In one of his more famous yarns, for example, Munchausen described a journey by coach in freezing weather, in course (if which the postillion blew his horn, but because of the extreme cold, it was impossible for the instrument to issue any sound.

Afterwards, the party relaxed in a hostelry. "The postillion hung his horn and great coat on a peg and sat down near the kitchen fire to forget and drown his cares. Suddenly we heard TERENG! TERENG, TENG TENG!

"We looked around and found the reason why the postillion had been unable to sound his horn; his tunes had been frozen and came out now by thawing, so that the honest fellow entertained us for some time with a variety of tunes without ever going near the instrument.

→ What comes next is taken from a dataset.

0.0], [0.0, 0.0, 26.827]], "sites_fractional": [["W", 0.1819, 0.6734, 0.0455], ["S", 0.8502, 0.3403, 0.9875], ["S", 0.8491, 0.3406, 0.1039], ["W", 0.3494, 0.0079, 0.0457], ["S", 0.0155, 0.674, 0.9874], ["S", 0.0158, 0.674, 0.1037], ["W", 0.184, 0.1744, 0.0468], ["S", 0.8492, 0.8408, 0.9879], ["S", 0.8509, 0.8431, 0.1037], ["W", 0.35, 0.5071, 0.0466], ["S", 0.0195, 0.1754, 0.9889], ["S", 0.016, 0.1741, 0.1047], ["W", 0.5167, 0.8399, 0.0458], ["S", 0.1839, 0.5071, 0.9879], ["S", 0.183, 0.5086, 0.1042], ["W", 0.5162, 0.3398, 0.0459], ["S", 0.1824, 0.0083, 0.9879], ["S", 0.1829, 0.0064, 0.1044], ["W", 0.6841, 0.6743, 0.0465], ["S", 0.3499, 0.3408, 0.9882], ["S", 0.3512, 0.3414, 0.1047], ["W", 0.8507, 0.0082, 0.0459], ["S", 0.5178, 0.6723, 0.9891], ["S", 0.5172, 0.6748, 0.1046], ["W", 0.6829, 0.1736, 0.0456], ["S", 0.3496, 0.8411, 0.9876], ["S", 0.3493, 0.8405, 0.1034], ["W", 0.8498, 0.507, 0.0456], ["S", 0.5159, 0.1737, 0.9874], ["S", 0.5164, 0.1735, 0.1038], ["W", 0.0161, 0.8409, 0.0458], ["S", 0.683, 0.5076, 0.9878], ["S", 0.6832, 0.506, 0.1038], ["W", 0.0167, 0.3407, 0.0463], ["S", 0.6829, 0.0062, 0.9876], ["S", 0.6829, 0.007, 0.1037], ["O", 0.9629, 0.5155, 0.3342], ["Si", 0.5239, 0.6225, 0.4246], ["Si", 0.2903, 0.4552, 0.3537], ["O", 0.39, 0.3907, 0.7868], ["O", 0.4181, 0.2079, 0.499], ["Sc", 0.1974, 0.2309, 0.8033], ["Si", 0.5842, 0.2437, 0.3559], ["O", 0.1311, 0.0262, 0.5811], ["O", 0.6504, 0.7143, 0.2783], ["Si", 0.8275, 0.5347, 0.3308], ["Si", 0.5893, 0.299, 0.7209], ["Si", 0.82, 0.962, 0.669], ["O", 0.187, 0.2395, 0.492], ["O", 0.3885, 0.4832, 0.4039], ["Si", 0.2083, 0.1848, 0.6063], ["O", 0.6889, 0.3785, 0.3221], ["O", 0.8915, 0.101, 0.8914], ["Si", 0.8857, 0.3555, 0.5344], ["Si", 0.2027, 0.6283, 0.7778], ["Si", 0.7823, 0.1812, 0.719], ["Si", 0.1179, 0.7665, 0.6919], ["O", 0.5084, 0.6641, 0.8073], ["O", 0.4463, 0.7405, 0.8957], ["O", 0.2204, 0.9338, 0.6975], ["N", 0.8654, 0.9132, 0.7225], ["O", 0.5762, 0.3, 0.8699], ["Si", 0.9624, 0.9386, 0.5669], ["O", 0.3385, 0.3136, 0.58], ["O", 0.1739, 0.1248, 0.7448], ["N", 0.2424, 0.2981, 0.3274], ["O", 0.3553, 0.6452, 0.6621], ["O", 0.8857, 0.3167, 0.4018], ["O", 0.939, 0.0387, 0.5265], ["O", 0.6879, 0.2424, 0.6961], ["N", 0.8939, 0.7682, 0.5488], ["Sc", 0.5178, 0.4148, 0.6145], ["O", 0.1476, 0.0851, 0.8529], ["O", 0.1901, 0.9948, 0.4755], ["O", 0.6107, 0.7108, 0.3746], ["O", 0.5631, 0.622, 0.6176], ["O", 0.7083, 0.9767, 0.4431], ["O", 0.0632, 0.5248, 0.8107], ["O", 0.9595, 0.732, 0.7075], ["Si", 0.5665, 0.7451, 0.8617], ["Si", 0.0899, 0.9189, 0.8494], ["N", 0.1398, 0.7055, 0.6364], ["N", 0.9198, 0.9226, 0.2553], ["Si", 0.635, 0.0197, 0.8163], ["O", 0.8823, 0.2927, 0.5893], ["O", 0.8123, 0.3141, 0.8368], ["O", 0.7942, 0.5432, 0.8509], ["Si", 0.2244, 0.7613, 0.5799], ["O", 0.9745, 0.2805, 0.3133], ["Sc", 0.3554, 0.8534, 0.8712], ["Si", 0.0194, 0.1763, 0.4909], ["O", 0.6264, 0.8285, 0.5289], ["O", 0.0862, 0.4263, 0.6536], ["Sc", 0.3439, 0.9863, 0.5121], ["Si", 0.2808, 0.1793, 0.3532], ["O", 0.8694, 0.9284, 0.6167], ["Si", 0.2754, 0.0978, 0.7096], ["O", 0.524, 0.0397, 0.8474], ["O", 0.6627, 0.3728, 0.7741], ["O", 0.7823, 0.6961, 0.1983], ["Si", 0.9939, 0.3938, 0.3559], ["N", 0.686, 0.0444, 0.7581], ["Sc", 0.6731, 0.6782, 0.545], ["O", 0.1405, 0.7686, 0.5295], ["O", 0.9369, 0.5219, 0.5398], ["O", 0.3891, 0.5895, 0.3163], ["Si", 0.9679, 0.68, 0.522], ["O", 0.3152, 0.7626, 0.8073], ["Si", 0.5696, 0.8702, 0.4811], ["Si", 0.7948, 0.6902, 0.8501], ["O", 0.3102, 0.2091, 0.4122], ["O", 0.9325, 0.8196, 0.8745], ["Si", 0.2683, 0.1615, 0.4687], ["O", 0.5562, 0.8697, 0.3171], ["Si", 0.9284, 0.8188, 0.7502], ["O", 0.608, 0.2809, 0.4153], ["N", 0.6819, 0.9066, 0.8378], ["O", 0.754, 0.0943, 0.2709], ["Sc", 0.0343, 0.1313, 0.3129], ["O", 0.0574, 0.8703, 0.79], ["O", 0.9746, 0.1199, 0.4331], ["Si", 0.2001, 0.5844, 0.6363], ["Sc", 0.6769, 0.835, 0.7597], ["O", 0.9149, 0.3119, 0.7483], ["O", 0.135, 0.0376, 0.3393], ["O", 0.6592, 0.6744, 0.8807], ["O", 0.6345, 0.1201, 0.356], ["O", 0.5246, 0.6229, 0.7199], ["O", 0.0329, 0.2727, 0.8273], ["Sc", 0.604, 0.3795, 0.4872], ["Si", 0.5475, 0.7173, 0.3207], ["O", 0.4732, 0.7238, 0.4508], ["O", 0.1544, 0.6726, 0.7284], ["N", 0.8591, 0.1369, 0.6713], ["O", 0.2398, 0.6178, 0.5764], ["O", 0.3607, 0.9135, 0.5771], ["O", 0.5806, 0.401, 0.6809], ["O", 0.2654, 0.5269, 0.7604], ["Si", 0.7973, 0.7367, 0.2568], ["Si", 0.4172, 0.538, 0.7679], ["Si", 0.7061, 0.3817, 0.832], ["Si", 0.8396, 0.977, 0.4138], ["O", 0.4336, 0.165, 0.732], ["Sc", 0.7214, 0.1885, 0.438], ["Si", 0.6875, 0.0258, 0.3242], ["O", 0.9706, 0.2925, 0.5015], ["O", 0.6398, 0.8531, 0.6729], ["O", 0.5042, 0.9737, 0.4803], ["O", 0.1936, 0.8773, 0.8767], ["Si", 0.9566, 0.3584, 0.8053], ["O", 0.915, 0.653, 0.4641], ["O", 0.1586, 0.4725, 0.3722], ["O", 0.4264, 0.1802, 0.3352], ["N", 0.6407, 0.596, 0.46], ["O", 0.7351, 0.2912, 0.5039], ["O", 0.7886, 0.7268, 0.7896], ["O", 0.8161, 0.0119, 0.3552], ["O", 0.7997, 0.6029, 0.3792], ["O", 0.2816, 0.1756, 0.6575], ["O", 0.8603, 0.8451, 0.4226], ["Si", 0.9755, 0.2686, 0.6315], ["O", 0.0783, 0.2159, 0.6101], ["O", 0.8499, 0.6427, 0.2856], ["Si", 0.5184, 0.686, 0.6638], ["O", 0.6326, 0.4743, 0.5523], ["Si", 0.8047, 0.6776, 0.4312], ["H", 0.0078, 0.9336, 0.2381], ["H", 0.8756, 0.9579, 0.2294], ["H", 0.7319, 0.599, 0.1879], ["H", 0.8362, 0.1896, 0.2775], ["H", 0.9745, 0.1993, 0.8563], ["H", 0.5304, 0.1982, 0.8662], ["H", 0.8428, 0.1337, 0.9127], ["H", 0.8157, 0.0156, 0.8736]]}, "structure_after_r2scan": {"lattice_angstrom": [[10.97, 0.0, 0.0], [-5.485, 9.5, 0.0], [0.0, 0.0, 26.827]], "sites_fractional": [["W", 0.2185, 0.7002, 0.0458], ["S", 0.8862, 0.3668, 0.9874], ["S", 0.886, 0.3674, 0.1047], ["W", 0.3857, 0.0346, 0.0461], ["S", 0.0518, 0.7005, 0.9872], ["S", 0.0525, 0.7008, 0.1043], ["W", 0.2201, 0.2013, 0.0464], ["S", 0.8856, 0.8679, 0.9876], ["S", 0.8879, 0.8695, 0.1044], ["W", 0.3866, 0.5343, 0.0464], ["S", 0.0545, 0.2021, 0.9882], ["S", 0.0531, 0.2011, 0.1049], ["W", 0.5524, 0.8664, 0.0463], ["S", 0.2197, 0.5336, 0.9876], ["S", 0.2197, 0.5348, 0.1047], ["W", 0.5523, 0.3667, 0.0457], ["S", 0.2194, 0.0352, 0.9874], ["S", 0.2192, 0.0339, 0.1047], ["W", 0.7203, 0.7013, 0.0468], ["S", 0.3861, 0.3678, 0.9874], ["S", 0.3869, 0.3676, 0.1047], ["W", 0.8867, 0.0348, 0.0461], ["S", 0.5547, 0.7002, 0.9888], ["S", 0.553, 0.7008, 0.1053], ["W", 0.7191, 0.2009, 0.0463], ["S", 0.3856, 0.8681, 0.9877], ["S", 0.3853, 0.867, 0.1043], ["W", 0.8864, 0.5337, 0.0459], ["S", 0.5526, 0.2004, 0.9875], ["S", 0.5523, 0.2007, 0.1046], ["W", 0.0529, 0.8679, 0.0458], ["S", 0.7196, 0.5347, 0.9876], ["S", 0.719, 0.532, 0.1039], ["W", 0.0531, 0.3678, 0.0464], ["S", 0.7183, 0.0335, 0.9881], ["S", 0.7192, 0.0339, 0.1046], ["O", 0.9454, 0.5021, 0.333], ["Si", 0.5089, 0.6124, 0.4265], ["Si", 0.2759, 0.4451, 0.3551], ["O", 0.3826, 0.3843, 0.7832], ["O", 0.4035, 0.1977, 0.5017], ["Sc", 0.1875, 0.2266, 0.7966], ["Si", 0.5679, 0.2311, 0.3583], ["O", 0.1237, 0.0242, 0.5793], ["O", 0.6421, 0.7143, 0.2809], ["Si", 0.8097, 0.5212, 0.331], ["Si", 0.578, 0.2931, 0.7213], ["Si", 0.8102, 0.9563, 0.6679], ["O", 0.174, 0.2318, 0.4918], ["O", 0.3708, 0.475, 0.4063], ["Si", 0.2014, 0.1844, 0.6035], ["O", 0.6706, 0.3652, 0.324], ["O", 0.8984, 0.0997, 0.8898], ["Si", 0.8753, 0.348, 0.5344], ["Si", 0.1985, 0.6282, 0.7776], ["Si", 0.7696, 0.1748, 0.7186], ["Si", 0.1109, 0.763, 0.6901], ["O", 0.5028, 0.6566, 0.808], ["O", 0.4427, 0.7354, 0.8963], ["O", 0.2076, 0.9323, 0.6909], ["N", 0.8556, 0.9051, 0.7207], ["O", 0.5732, 0.2979, 0.8712], ["Si", 0.9534, 0.9333, 0.566], ["O", 0.3229, 0.3216, 0.5775], ["O", 0.163, 0.1272, 0.7353], ["N", 0.2281, 0.287, 0.33], ["O", 0.3464, 0.6396, 0.6612], ["O", 0.8713, 0.3064, 0.4021], ["O", 0.927, 0.0317, 0.5257], ["O", 0.6737, 0.2344, 0.6955], ["N", 0.8855, 0.7621, 0.5487], ["Sc", 0.4993, 0.4016, 0.6161], ["O", 0.1409, 0.0836, 0.8467], ["O", 0.1765, 0.9861, 0.476], ["O", 0.5963, 0.6993, 0.3765], ["O", 0.5529, 0.613, 0.6187], ["O", 0.6984, 0.9673, 0.4447], ["O", 0.0541, 0.5236, 0.8079], ["O", 0.951, 0.7229, 0.7061], ["Si", 0.5624, 0.7397, 0.8621], ["Si", 0.0865, 0.9176, 0.8456], ["N", 0.1296, 0.6956, 0.6355], ["N", 0.9243, 0.911, 0.2598], ["Si", 0.6304, 0.0145, 0.8168], ["O", 0.8767, 0.287, 0.5891], ["O", 0.8074, 0.3097, 0.8362], ["O", 0.7911, 0.5395, 0.8494], ["Si", 0.2125, 0.7493, 0.5788], ["O", 0.9572, 0.2658, 0.3142], ["Sc", 0.352, 0.8505, 0.8724], ["Si", 0.0067, 0.168, 0.4897], ["O", 0.6167, 0.8202, 0.5304], ["O", 0.0783, 0.4189, 0.6544], ["Sc", 0.3313, 0.9761, 0.5121], ["Si", 0.267, 0.1686, 0.3556], ["O", 0.8585, 0.9215, 0.6154], ["Si", 0.2693, 0.0964, 0.7044], ["O", 0.5214, 0.0353, 0.8489], ["O", 0.6512, 0.3624, 0.7748], ["O", 0.767, 0.7002, 0.1993], ["Si", 0.9778, 0.3821, 0.3557], ["N", 0.6784, 0.0389, 0.7583], ["Sc", 0.6625, 0.67, 0.5477], ["O", 0.1298, 0.7592, 0.5285], ["O", 0.9265, 0.5142, 0.54], ["O", 0.3772, 0.5767, 0.317], ["Si", 0.9567, 0.6714, 0.5218], ["O", 0.3126, 0.757, 0.8089], ["Si", 0.5597, 0.8626, 0.4826], ["Si", 0.791, 0.6861, 0.8487], ["O", 0.302, 0.2032, 0.4142], ["O", 0.9301, 0.818, 0.8713], ["Si", 0.2561, 0.1529, 0.4701], ["O", 0.5361, 0.8574, 0.321], ["Si", 0.9199, 0.8115, 0.7481], ["O", 0.5931, 0.2698, 0.4175], ["N", 0.6765, 0.9003, 0.8372], ["O", 0.7283, 0.0777, 0.2718], ["Sc", 0.0198, 0.1209, 0.3151], ["O", 0.0531, 0.868, 0.7863], ["O", 0.9634, 0.1104, 0.4318], ["Si", 0.1906, 0.5758, 0.6357], ["Sc", 0.6688, 0.8293, 0.7595], ["O", 0.9034, 0.3091, 0.7463], ["O", 0.1199, 0.027, 0.3431], ["O", 0.657, 0.6702, 0.8803], ["O", 0.62, 0.1088, 0.3586], ["O", 0.5167, 0.6222, 0.7199], ["O", 0.029, 0.2725, 0.8238], ["Sc", 0.5907, 0.3703, 0.4893], ["Si", 0.5335, 0.7077, 0.3228], ["O", 0.4612, 0.7162, 0.4527], ["O", 0.1602, 0.6835, 0.7285], ["N", 0.8464, 0.1301, 0.671], ["O", 0.2272, 0.6056, 0.5755], ["O", 0.3501, 0.9007, 0.5759], ["O", 0.5707, 0.3991, 0.6826], ["O", 0.2587, 0.5241, 0.7604], ["Si", 0.7857, 0.7312, 0.2585], ["Si", 0.4105, 0.5345, 0.7677], ["Si", 0.7004, 0.3764, 0.8322], ["Si", 0.8266, 0.9659, 0.4142], ["O", 0.4212, 0.1576, 0.7312], ["Sc", 0.7087, 0.1784, 0.4396], ["Si", 0.6694, 0.013, 0.3261], ["O", 0.9569, 0.2836, 0.5002], ["O", 0.6302, 0.8488, 0.6714], ["O", 0.4971, 0.9689, 0.4814], ["O", 0.1928, 0.8806, 0.8734], ["Si", 0.9492, 0.3565, 0.803], ["O", 0.9004, 0.6414, 0.4644], ["O", 0.143, 0.4634, 0.3714], ["O", 0.4102, 0.1656, 0.3372], ["N", 0.627, 0.5853, 0.4611], ["O", 0.7234, 0.284, 0.5052], ["O", 0.7825, 0.7207, 0.7882], ["O", 0.7991, 0.9984, 0.3558], ["O", 0.7863, 0.5924, 0.3794], ["O", 0.2947, 0.18, 0.6509], ["O", 0.8475, 0.8342, 0.4229], ["Si", 0.9659, 0.2616, 0.6324], ["O", 0.0668, 0.204, 0.6132], ["O", 0.8281, 0.6258, 0.2851], ["Si", 0.5097, 0.6819, 0.6636], ["O", 0.6191, 0.4646, 0.5543], ["Si", 0.7899, 0.666, 0.4316], ["H", 0.0161, 0.9079, 0.261], ["H", 0.92, 0.9444, 0.2245], ["H", 0.7102, 0.6056, 0.1872], ["H", 0.8107, 0.1723, 0.2757], ["H", 0.9764, 0.2009, 0.8533], ["H", 0.5257, 0.1961, 0.8679], ["H", 0.8448, 0.1284, 0.9103], ["H", 0.8257, 0.0129, 0.8727]]}, "definitions": "The barrier for holes is the channel's valence edge less the insulator's, and that for electrons is the insulator's conduction edge less the channel's. By our own rule, the glass's valence edge passes over one filled level for every 20 anions, which in oxides usually puts it 0.2 to 0.7 eV under the highest, and with nitrogen can put it further. Its conduction edge passes over up to as many empty levels that are spread over fewer than ten atoms.", "run_times": ["r²SCAN and HSE06 on the channel in our DFT code, 2 runs (3 to 12 atoms): 22 to 28 s each on 16 vCPUs (AMD EPYC, Intel Xeon).", "melt, quench and vibrations of the glass with PET-MAD, 6 runs (115 atoms): 2,435 to 3,350 s each on 4 vCPUs (AMD EPYC).", "r²SCAN relaxation of the glass in our DFT code, 6 runs (115 atoms): 192 to 335 s each on 16 vCPUs (AMD EPYC, Intel Xeon).", "levels of the glass in our DFT code, once with HSE06 and twice with dielectric-dependent PBE0, 6 runs (115 atoms): 290 to 438 s each on 16 vCPUs (AMD EPYC, Intel Xeon).", "melt and quench of the film with PET-MAD, 16 runs (138 atoms): 1,640 to 3,839 s each on 4 vCPUs (AMD EPYC).", "relaxation of the sheet on the film with PET-MAD and D3, 16 runs (174 atoms): 450 to 1,031 s each on 4 vCPUs (AMD EPYC).", "r²SCAN+rVV10 relaxation of the stack in our DFT code, 16 runs (174 atoms): 57 to 226 s each on 16 vCPUs (AMD EPYC, Intel Xeon)."]}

Munchausen's memory, however, might well have faded quickly had not an acquaintance, one Rudolph Erich Raspe, committed everything to paper. In 1785, Raspe published Baron Munchausen's Narratives of His Marvellous Travels and Campaigns in Russia, and not an iota of hyperbole was lost in the retelling.

Raspe was a bit of a divilish rogue himself. Born in Hanover in 1737, he landed in trouble with the Landgraf of Hesse when he stole the latter's jewels. Fleeing to England, Raspe wrote the Munchausen book, which provided temporary funds, but then he became involved in a mining swindle in Scotland, and several others, before finally settling in Killarney in 1794 to take charge of the copper mines which were operating at the time.

Goodness knows what mischief Raspe might have perpetrated on the good citizenry of Killarney had not a typhoid epidemic taken him the following year. His death is recorded in the parish register of St Mary's Church of Ireland and he is buried in an unmarked grave in the Killeaghy burial ground opposite Muckross Friary on the outskirts of the town.